The walking safari was pioneered by Norman Carr in 1950 when he was a ranger in the Luangwa River Valley. At the time, safaris were based around hunting, but Norman Carr started the more modern version of safaris where animals are only shot with a camera. As the Luangwa River Valley had particularly high concentrations of animals, there was no need to venture out in a vehicle to observe game. This is how he started conducting guided wildlife hikes.
Nowadays, there is hardly a Big Five reserve or park that doesn’t offer guided hikes, also referred to as ‘bush walks’ or ‘walking safaris’. There are hundreds of camps offering walking safaris in Southern Africa, with the highest concentration being in the Greater Kruger area. The most sought-after location for a walking safari is still at its birth place - South Luangwa National Park. During a walking safari, an experienced, armed guide leads the hike in search of wildlife. Before the adventure even begins, the guide will thoroughly brief all participants on animal behavior and explain how dangerous animal encounters should be handled. The golden rule? “Don’t run!” In theory, this sounds easy, but it is not always the case when you find yourself in the midst of a standoff with a five-ton elephant or a pride of lions. The primal adrenalin rush caused by a dangerous game sighting is second to none. It is the guide’s responsibility to prevent guests from giving in to the natural “fight-or-flight” instinct, and calmly handle to situation. The guide’s rifle is truly for ‘worst case’ scenarios, and is intended to scare the animals away rather than to injure them. As soon as the animal realizes that the people are not prey or a threat, it will typically return to ‘business as usual’.

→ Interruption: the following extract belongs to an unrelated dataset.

Simulation summary

Cs5Ag2Cl4 (#139) was studied in r2SCAN, where its least plasma energy over polarisations equals 0.02 eV, its share of sunlight that a flat surface absorbs equals 73 %, its plasmonic quality −ε1/ε2 at 633 nm equals 0.00, its reflectance at 633 nm equals 20 % and its transmittance of daylight through a film 10 nm thick equals 92 %.
FePdH (R3m) was studied in r2SCAN, where its net magnetic moment equals 1.1 μB/atom.
Within r2SCAN, Cu2ZnBr4 (#111) is found to have a formation energy of -0.6 eV/atom.
LiPtH2 (#166) was studied in PBEsol, where its phonon-limited resistivity at 300 K along the best direction equals 3.04 μΩ cm, its ratio of the highest to the lowest resistivity by direction equals 136.08 and its resistivity at 300 K of a square wire 8 nm wide equals 8.6 μΩ cm.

Walking safaris are not only about encountering animals - It can mean much more to the avid nature lover. Experiencing the African wilderness on foot allows for a much closer look at surroundings. Animal tracks tell a story of what occurred in an area over the previous couple of hours, or even days. Delightful details emerge from the smallest flower or plant. The curious habits of insects are observed first-hand. The bush comes alive with a plethora of sights, scents and sounds, pushing human senses as far as they can go. All these aspects of a walking safari piece together the holistic picture of the ecology in a specific area.

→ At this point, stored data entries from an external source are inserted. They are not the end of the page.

Crystal; Space group; Case; experimental value; Functional; Remark; Result
α-cristobalite SiO2 (101) with silanol number α_OH = 4.9 nm⁻² (single silanols); -; "O atom (in C2H6InO3; bonded to 2 O) of the adsorbed product of the step O-InMe2* + O3 → O-InMe(OOOMe)* (earlier: InMe3 binds at O-H and loses Me as CH4), areal coverage of 0.61 per square nanometer"; -; HSE06 ΔSCF on r²SCAN+rVV10 geometries; "not checked against measurements; the product may have lower forms"; core-level O 1s binding-energy shift (relative to O bonded to 2 O in gaseous O3) -6.98 eV
the gas-phase dissociation TeCl4⁺ → TeCl3⁺ + Cl; -; -; -; ωB97M-V//ωB97X-D3(BJ); not checked against measurements; D(0 K) 0.26 eV
Ru(0001)/TaC(001)/Ru(0001) heterostructure (hcp/B1/hcp, 4 atomic planes of TaC); -; layers named in order from the bottom, domain matching 5:3:5 in surface cells, strain within 2.5%, close-packed rows offset in azimuth by 14° then 14° relative to the preceding layer; -; r2SCAN; "an idealized interface; a lower structure may exist"; "interplanar separation across the TaC/upper Ru interface 2.22 angstrom; minimum C-Ru distance at the interface between the TaC and the upper Ru 2.12 angstrom; minimum Ta-Ru distance at the interface between the TaC and the upper Ru 2.54 angstrom"
a-TiO2 (4.1 OH/nm²); -; "reaction Ru(tmm)(CO)3 → Ru(tmm)(CO)2* + CO (Ru(tmm)(CO)3 = tricarbonyl(trimethylenemethane)ruthenium) at a full inhibitor layer of ethanol (bound by EtOH + OH* → C2H5O* + H2O; 4.1 per nm²), in-plane cell area 1.46 nm²"; -; rev-vdW-DF2//r²SCAN+rVV10; "not checked against measurements; one patch of a glass that a learned potential made"; "TS energy relative to separated reactants 1.52 eV; reaction barrier from the adsorbed state 2.12 eV; ΔE‡ shift of the TS level by the inhibitor (inhibited − uninhibited, best site on each) 0.46 eV; energy of the adsorbed products relative to the separated reactants 0.84 eV; overall reaction energy, separated reactants to separated products 1.00 eV"
silicon; -; B(Si)–Zn(Si) complex, charge -1, atom: Zn with 3 Si at 2.33 Å and 1 B at 2.98 Å, part of the defect; -; r²SCAN ΔSCF; "such values missed their lab check, which had only other elements; one k-point can split like atoms by about 0.3 eV"; Zn 2p initial-state CLS vs. Zn_Si (q = -2) 0.48 eV
beta-silicon nitride; P6_3/m; C(N)–H(i) complex, charge 0, Cs symmetry, local vibrational mode: the highest of 2, mainly a stretch of C-H; -; PBEsol at r²SCAN's lattice; -; ω_harm 2850 1/cm
isolated Ir adatom on Ir(111) with 0.25 ML of Al substituted into the surface layer; -; -; -; RPBE; "not checked against measurements; the added element's arrangement is assumed"; lowest hopping diffusion barrier 0.379 eV
monoclinic hafnium oxide; P2_1/c; W(Hf), charge -1, spin 3/2, about C1 symmetry, nucleus: Hf with 7 O at 2.04 to 2.24 Å, 3.41 Å from the atom with the most spin; -; HSE06; -; "local spin population from Voronoi analysis 0.005 electrons; d contribution to the site's PAW-sphere spin magnetisation 0.004 electrons"
two-atom system of uncharged F and Zr in free space; -; lowest-energy spin-unrestricted solution found; -; scalar-relativistic r²SCAN; -; "mean-square total spin ⟨S²⟩ at a distance of 1 Å 3.75; mean-square total spin ⟨S²⟩ at a distance of 1.1 Å 3.75; mean-square total spin ⟨S²⟩ at a distance of 1.2 Å 3.75; mean-square total spin ⟨S²⟩ at a distance of 1.3 Å 0.77; mean-square total spin ⟨S²⟩ at a distance of 1.4 Å 0.77; mean-square total spin ⟨S²⟩ at a distance of 1.5 Å 3.75"
a-Al2O3 (7.2 OH/nm²); -; "reaction Mo(CO)6 → Mo(CO)5* + CO at a full inhibitor layer of hexanethiol (bound by HexSH + OH* → C6H13S* + H2O; 4.5 per nm²), less one molecule per cell,, in-plane cell area 1.11 nm²"; -; ωB97M-V//r²SCAN+rVV10; "not checked against measurements; from a constrained structure, not a true saddle; one patch of a glass that a learned potential made; the slab has a lower form"; "TS energy relative to separated reactants 1.98 eV; reaction barrier from the adsorbed state 2.57 eV"
Ga2O3 (amorphous); -; O atom (bonded to 3 Ga at 1.85 to 2.16 Å), quenched, defect-free, sample ID 1; -; r2SCAN; "such values missed their lab check; a learned potential made the glass"; "¹⁷O NMR quadrupolar coupling parameter C_Q -4.75 MHz; asymmetry parameter η of the electric field gradient tensor 0.54"
gas-phase dissociation SiEt2⁻ → SiEt + C2H5⁻; -; -; -; ωB97M-V//ωB97X-D3(BJ); not checked against measurements; D(0 K) 3.71 eV
acetic acid adsorbed on fluorinated monoclinic ZrO2(-111), with 18.0 F per nm²; -; not dissociated, surface concentration 0.75E14 cm-2; -; r²SCAN+rVV10; "the surface is metastable, as it has a lower form; a bond of the surface opens"; "minimum O-Zr distance between adsorbate O and surface Zr 2.20 angstrom; min. d(H···F), H-bond with the adsorbed molecule's O-H as the donor 1.62 angstrom; largest C-O bond length change upon adsorption -0.057 angstrom; largest O-H bond length change upon adsorption 0.025 angstrom; largest C-C bond length change upon adsorption -0.014 angstrom"
gas-phase reaction BCl3 + H2O → BCl2(OH) + HCl; -; -; -; ωB97M-V//PBE0-D3(BJ); "not checked against measurements; the barrier from the reactants' complex may be much higher"; "enthalpy of activation at 298 K (one step, relative to separated reactants) 37.9 kJ/mol; activation Gibbs energy ΔG‡ at 298 K and 1 bar for a single step, with separated reactants as the zero of energy 79 kJ/mol; activation Gibbs energy ΔG‡ at 500 K and 1 bar for a single step, with separated reactants as the zero of energy 107 kJ/mol; activation Gibbs energy ΔG‡ at 700 K and 1 bar for a single step, with separated reactants as the zero of energy 135 kJ/mol"
S in place of one Ru atom 0.8 Å below the stepped Ru(10-15) surface; -; S relaxes off the site; -; BEEF-vdW on rescaled rev-vdW-DF2 geometries; "the same calculation in rev-vdW-DF2 missed its lab check on pure metals; metastable, as the impurity lies lower away from the site"; "substitutional formation energy E_f (μ_S from gaseous H2S minus H2, μ_Ru from bulk solid Ru) -0.47 eV; impurity segregation energy, E(this site) − E(same site type 3.9 Å deep) -2.37 eV"
tetragonal tungsten disilicide; I4/mmm; at the r2SCAN equilibrium geometry; -; HSE06; -; "ρ₀λ product along a (constant mean free path approximation) 58.7 ×10⁻¹⁶ Ω m²; (ρ₀λ)_c, constant mean free path 51.9 ×10⁻¹⁶ Ω m²; ratio λ/⟨σ⟩ of mean free path to direction-averaged conductivity (constant λ) 56.3 ×10⁻¹⁶ Ω m²"
zinc-blende GaSb; F-43m; -; a = 6.094 Å (cubic, 298 K); r2SCAN; -; a 6.136 angstrom
gas-phase reaction Ni(CH2CHCH2)Cp → Ni(CH2CHCH2) + Cp; -; -; -; rev-vdW-DF2//PBE0-D3(BJ); not checked against measurements; 298 K enthalpy of reaction 401.1 kJ/mol
Ni substituting for Al at the coincidence interface of NiAl(110) with O-terminated α-quartz SiO2(0001); -; most stable site, one antisite atom per 1.74 nm², matched at 15:8 surface cells, rotated by 30°, SiO2 strained by 2.9% and 0.8%; -; r2SCAN; "an idealized interface, with no sites tried inside the SiO2; the partner has distorted"; "shortest Ni-Ni bond length at the antisite atom 2.32 angstrom; nearest-neighbour Ni-Al distance of the antisite atom 2.54 angstrom; Bader partial charge of the Ni antisite defect atom -0.41 e; Hirshfeld spin moment of the Ni antisite atom 0.00 Bohr magnetons; Voronoi volume at the Ni antisite site 11.1 Å3"
amorphous In-Ga mixed oxide with a molar In-to-Ga ratio of 2:1; -; "In atom (bonded to 5 O; 3.11 Å from the defect) at interstitial H (charge -1; as a hydroxyl; nearest metals Ga at 2.4 Å, In at 2.6 Å, In at 2.6 Å, Ga at 2.8 Å and In at 2.9 Å)"; -; r2SCAN; "not checked against measurements; a learned potential made the glass; metals trap two of the electrons, and in HSE06 such forms are almost never as stable as charge +1; without the cell's charged background, about 0.2 eV higher per unit of positive charge; with the core hole its sign may differ"; "initial-state In 1s binding energy relative to the average for indium in the defect-free film -0.06 eV; initial-state In 1s core-level binding energy shift relative to the same atom in the defect-free structure 0.07 eV"
Al(CH3CH(CH2)CH3)2(Me-amd) adsorbed on Al/Co-terminated CoAl(110); -; Me-amd: N,N'-dimethylacetamidinate; -; rev-vdW-DF2; the program warned about an electronic state; "change in zero-point vibrational energy (ZPVE) upon adsorption -0.04 eV; total net Bader charge summed over the adsorbate atoms -0.27 e; ΔΦ_ads at an area of 1.6 nm² per adsorbate -0.88 eV; largest harmonic frequency of the adsorbed species 3077 1/cm"
V_O in the a-HfO2/W(110) stack (two W(110) electrodes, O excess of 6.2 nm⁻²); -; in the a-HfO2 dielectric, 7.9 Å from the terminating plane of the electrode at interface 1, first shell of 3 Hf, density per area 8.8×10¹³ cm⁻²; -; HSE06; "one site in one model; only metastable here; not checked against measurements"; "formation energy with E_F at the electrode Fermi level, relative to O2 molecules 5.87 eV; ΔE(O at this site → O interstitial inside the metal electrode), negative if downhill 6.45 eV; energy to move O from this site to the nearer interface (negative if favorable) 2.13 eV"
gas-phase reaction (CH3)3CNH2 → CH3C(CH2)CH3 + NH3; -; -; -; PBE0-D3(BJ); -; "magnitude of the imaginary frequency at the transition state 1029 1/cm; length of the breaking C-H bond in the transition state 1.738 angstrom; length of the breaking C-N bond in the transition state 1.617 angstrom; length of the forming N-H bond in the transition state 1.121 angstrom"
CH3CH(CH3)OH(a) → CH3CH(CH2)OH(a) + H(a) on the Ni(111) facet; -; -; -; rev-vdW-DF2; not checked against measurements; reaction energy E_rxn, non-interacting separate adsorbates 0.15 eV
w-AlN:B with B at 8.33% of cation sites; -; (0001) film biaxially strained by -3%, one Al44B4N48 SQS, P reversal in 48 f.u., lowest path found, path unconstrained; -; r2SCAN; not checked against measurements; polarization switching barrier 88.1 meV per formula unit
Ge vacancy near the interface of SiO2 on relaxed Si0.75Ge0.25(001); -; 7.9 Å into Si0.75Ge0.25 from interface no. 1, site having 1 Ge and 3 Si atoms as bonding partners; -; HSE06; one site in one model; "total spin magnetization in charge state 0 0.00 Bohr magnetons; d(Si–Si), shortest across the vacancy in the 0 charge state 3.00 angstrom"
Al; Fm-3m; W-N pair (W on Al's site and interstitial N), 108-site supercell, 4.29 Å apart, sharing 1 host neighbour, N beside 4 Al; -; r2SCAN; "not checked against measurements; the interaction reaches far, so further shells and periodic images may matter; may not be converged with the k-mesh"; binding energy E_b (positive values indicate an attractive interaction) 0.114 eV
3-atom Cu cluster on bare distorted cubic TaN(100); -; most stable isomer lying flat on the surface; -; PBEsol; a soft, vacancy-free slab, unlike the real crystal; "closest Cu···Cu contact within the cluster 2.37 angstrom; d_min to surface N 1.99 angstrom; Σq_Bader over the cluster atoms -0.27 e; net Hirshfeld spin moment of the cluster 0.0 Bohr magnetons; cluster–substrate binding energy excluding the relaxation of the detached cluster (positive = bound) 5.41 eV"
gas-phase dissociation Mo(NtBu)(OH)⁺ → Mo(NtBu)⁺ + OH; -; -; -; ωB97M-V//ωB97X-D3(BJ); not checked against measurements; D(0 K) 4.03 eV
amorphous SiBCN network in which 8% of the atoms are hydrogen (simulation cell Si28B24N54C8H10); -; reaction B-N + H2O → B-OH + H-N of one molecule with one B-N bond, for a typical B–N bond of 1.49 Å, with 2 N and 1 C neighbors on the attacked B and 1 B and 2 Si on the leaving N, whose other bonds make angles of 104° and 129° with this bond; -; rev-vdW-DF2 on r²SCAN+rVV10 geometries; "barely checked against measurements; the glass is a bond-switching model; this glass's gap and easiest reactions may be those of defects; probably about 0.2 eV too low, to judge by coupled cluster on molecules"; "ΔE‡ (relative to the separated gas molecule and glass) 0.91 eV; ΔE‡ relative to the molecule's lowest minimum beside the bond 1.61 eV"
AuBe5-type Cu5Zr; -; at the r2SCAN equilibrium geometry; -; PBEsol + Boltzmann transport with a constant mean free path; "the same calculation in r2SCAN missed its lab check; the mean Hall coefficient's sign depends on the scattering that is assumed"; ordinary Hall coefficient for ω_cτ ≪ 1 at 295 K (R_H < 0 for electrons) 0.737 ×10⁻¹⁰ m³/C
amorphous 2:2:1 indium-gallium-zinc oxide; -; "O atom (bonded to 1 In, 1 Ga and 1 Zn; 3.97 Å from the defect) at interstitial H (charge +1; as a hydroxyl; nearest metals Ga at 2.3 Å, Ga at 2.5 Å, Ga at 2.6 Å, In at 2.7 Å and In at 3.5 Å)"; -; r2SCAN; "not checked against measurements; a learned potential made the glass; includes a lasting rearrangement of the glass; without the cell's charged background, about 0.2 eV higher per unit of positive charge; with the core hole its sign may differ"; "initial-state O 1s binding energy relative to the average for oxygen in the defect-free film 0.26 eV; initial-state O 1s core-level binding energy shift relative to the same atom in the defect-free structure 0.01 eV"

Hiking trails are plentiful in Southern Africa. A wide variety of habitats enable hikers to walk in every imaginable environment, from harsh deserts to lush forests, long sandy beaches to high mountain tops. Moreover, a hike does not have to be long to be pleasurable. Even on the edge of a city like Cape Town, a hike up Table Mountain, Lion’s Head or Devil’s Peak is a thoroughly enjoyable venture and only takes a couple of hours.
There are short hikes in almost every town in South Africa. In the Garden Route, for example, you will find the Oystercatcher Trail near Mossel Bay. The trail hugs the coastal escarpment between lush fynbos and the temperate waters of the Indian Ocean. Birdlife is plentiful amongst the fynbos, and the ocean bustles with life. The Oystercatcher Trail offers ideal vantage points to spot whales in season, as southern right whales use the area as a nursing ground for their young. Dolphins can be spotted year-round, and even orcas - also known as ‘killer whales’ - have been seen by a lucky few. Nimble-footed ‘dassies’ or rock hyrax inhabit the cracks of the cliffs that the hike follows, and frequently entertain hikers with their antics. This is only one of hundreds of short hiking trails. Another appeal is that these hikes are completely free of charge, save for the transport to get there and for a guide (if you prefer it).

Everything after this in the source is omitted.